When my Atuk called me Mak Embam as a toddler, I know he probably meant it as a term of endearment because I was a chubby toddler. His cute grandaughter no less. But I am middle-aged now, having morphed from chubby to thin to plump to skinny to svelte and now back to chubby. I am a BIG girl and Mak Embam just ain’t so cute anymore.
What’s so bad about big? There are lots of people who are big and beautiful. Well, maybe not in Malaysia as much as in the West but I know I am not alone. Childbirth, middleage and affluence have taken their toll on my midriff and I have now joined the big leagues. I am also addicted to blogging and suddenly got an idea to blog about the big things in life, like making a BIG scrap book about the good, the bad and the ugly side of being generously proportioned.
For a start, I am blogging about my favourite big person, Malaysian songstress Adibah Noor. Now that is one big lady who, when she starts to sing, she just mesmerizes you like no other. Having enjoyed all her funny TV commercials, I was thrilled to bump into her once and was completely won over by her warm personality. She carries herself with such style and grace that all you really notice is her big cheeky smile and those eyes with that naughty twinkle.
She is famous now and has her own fansite and here is an article on her that you might find interesting. It says that Adibah actually rejected an offer to record an album on condition that she slim down. She said no way! (I would’ve said ”Take this job and shove it you slimy toad!”) She got the guts and gumption to save enough money to produce her own album her own way! Way to go girl! Watch her video and be glad she did it because her voice is amazing.
When Donald Trump said “I like thinking big.
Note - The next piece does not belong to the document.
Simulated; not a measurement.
{"formula": "AgSbTeSe", "space_group": "Cm", "property": "Mössbauer parameters", "of": {"nucleus": "121Sb"}, "method": {"name": "r²SCAN+rVV10", "program": "dft", "known_error": "In our tests its isomer shifts missed 16 measured ones by 0.5 mm/s on average, and its quadrupole couplings missed 83 measured ones of various elements, three of them Sb's, by 10% in the median."}, "notes": ["The parameters are for atoms at rest. Velocities are for the γ ray of 37.13 keV. The coupling is eQVzz, for the ground level's tabulated quadrupole moment Q of −543 mb (Stone, IAEA, INDC(NDS)-0833, 2021).", "The isomer shift is against InSb, from the density at the nucleus by a straight line that is fitted to the measured shifts of 16 sites. In our tests that line put InSb itself at +0.47 mm/s, and not at zero. How well it ranks similar crystals hasn't been tested.", "Spin–orbit coupling is left out, which can move the gradients at and beside Sb and Te. In our tests it moved some heavy elements' by next to nothing, and Bi's in Bi₂Se₃ by over half.", "The remaining notes are on the crystal's structure and ground state.", "r²SCAN+rVV10 puts Cu's and Ag's filled d levels too high, so such a compound's gap is typically 0.6 to 1.1 eV too narrow, and can close."], "caution": "The crystal's structure or ground state is in some doubt; see the notes after the results.", "structure": {"cell": {"a": 6.103, "b": 6.004, "c": 5.957, "beta": 90.73}, "sites": [["Ag", "2a", 0, 0, 0], ["Sb", "2a", 0.4381, 0, 0.4633], ["Te", "2a", 0.909, 0, 0.5341], ["Se", "2a", 0.4416, 0, 0.0413]], "relaxed_in": "r²SCAN+rVV10", "starting_structure": "a calculated one from the Alexandria database"}, "values": {"sites": {"Sb": {"isomer_shift_mm_per_s": -4.19, "quadrupole_coupling_mm_per_s": 5.77, "Vzz_1e21_V_per_m2": -13.2, "asymmetry": 0.03, "Vzz_axis": "at 18° to its shortest bond (to Se)"}}}, "ground_state": {"method": "r²SCAN+rVV10", "program": "dft", "energy_above_hull_meV_per_atom": 80, "magnetic_order": "none"}, "notes_on_the_results": {"notes": ["By Löwdin's projections, Sb's valence shell holds 1.82 s and 2.79 p electrons, of which the p orbital along the axis of Vzz holds 0.94 electrons, and the two across it 0.93 each on average. These counts move charge from anions to cations, so they compare only between sites with like neighbours, and to about 0.03 electron. In our tests an imbalance of under 0.2 electron followed the gradient poorly. In a few test crystals an s electron was worth about −19 mm/s of shift, and a p electron +1.", "The remaining notes are on the crystal's structure and ground state.", "Another structure of this formula, one from the Materials Project in space group P4/mmm, lies 5 meV per atom below the crystal."]}, "run_times": {"this_property": ["r²SCAN+rVV10 single point with electric field gradients (4 atoms, 405 k-points): 22 s on 4 vCPUs (AMD EPYC).", "r²SCAN+rVV10 single point (4 atoms, 405 k-points): 30 s on 4 vCPUs (AMD EPYC).", "Together these used 3.5 vCPU-minutes."]}}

If you’re going to be thinking anything you might as well think big”, Adibah got the idea spot on. So in this blog, I’m thinking BIG!
adibah noor is really kewl! she mesmerized me by just being herself…
$weE + 666 she is as fun in person as in those movies and commercials. But the song she sang from the heart and with so much feeling is what captured her the recognition she deserved. I hope that we will never have to mourn with that song each time some missing child ends up cruelly tortured and murdered. It should be song to mobilise us into preventing another Nurin.